Henry Juszkiewicz, the CEO of iconic brand Gibson Guitars, has been discussing the faults that have led to the company being on the brink of bankruptcy.
We’ve been keeping you updated on the sad news relating to the flailing profits of one of the guitar world’s foremost manufacturers. First it was set for closure, then Juszkiewicz assured that the debt was run of the mill and then it seemed that the situation appears more likely a ‘internal coup’ in a bid to wrestle ownership.
Juszkiewicz, who has been the CEO of Gibson since 1992 having acquiring the company in 1986, knows all to well of the difficulties involved in retail, now more than ever before. Gibson, a brand that have been long time favourites for so many musicians, unveiled news last week that the company was struggling to meet its obligations on $375 million worth of debt. According to multiple analysts and investors, the default risk considered high and would likely result in bankruptcy.
Having already explained the battle against online retailers, Juszkiewicz moved to explain that the influence of rock ‘n’ roll and the end of ‘neighbourhood’ style shops has ultimately had a negative effect: “We’ve lost a lot of consumers,” he said. “Women, by and large, aren’t comfortable going to guitar stores.”

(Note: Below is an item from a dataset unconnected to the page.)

Calculated properties

When ordered Hf0.5Ti0.5Zr2Si2 in P4/m (-1% biaxial strain in the (001) plane) is calculated with r2SCAN+SOC, the cell volume per atom is 17.9 Å³/atom.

Reflecting on a change in direction, Juszkiewicz said in an interview with Billboard: “The issue for Gibson in retail is that the industry has gone into a really narrow customer focus. In the 50s, music retailers were neighbourhood family stores. If Johnny wanted to play an accordion, and Suzy wanted to play saxophone, there were full line stores. They weren’t big, but they carried most instruments, sheet music even. It was a neighbourhood staple.
“Those days are gone, and those stores were in deep trouble when rock and roll came along. When that happened, guitars became extremely popular, and everyone became a guitar buyer if not player. That changed the retail quite a bit; even though it was still mom and pop shops, they also became more “rock” shops, and [the business] became much younger. It also became quite unprofitable.
“As that demand started to decrease in guitar – at this point in time, only people who already played were starting to be the only people actually buying guitars – stores lost their family roots and started concentrating on “real” players. They had to, but they hyper focused on those buyers, and started losing money. They couldn’t pay their rent anymore,” he added.
“I like to say, ‘You know where the good music stores are? Look in a city’s pornography district.’ Sure enough, that’s where [they] are. Well, parents with kids don’t like to go into those areas to shop. Musicians don’t have a problem going into those areas – there are usually a lot of hip clubs around there, too – but this is how the guitar business took a hard left, and left behind a lot of consumers. We’ve lost a lot of consumers. Women, by and large, aren’t comfortable going to guitar stores. If you look around, you’ll see a few, but if they are there chances are they’re already musicians. You’re not going to mom and dad; you’re only preaching to the converted.”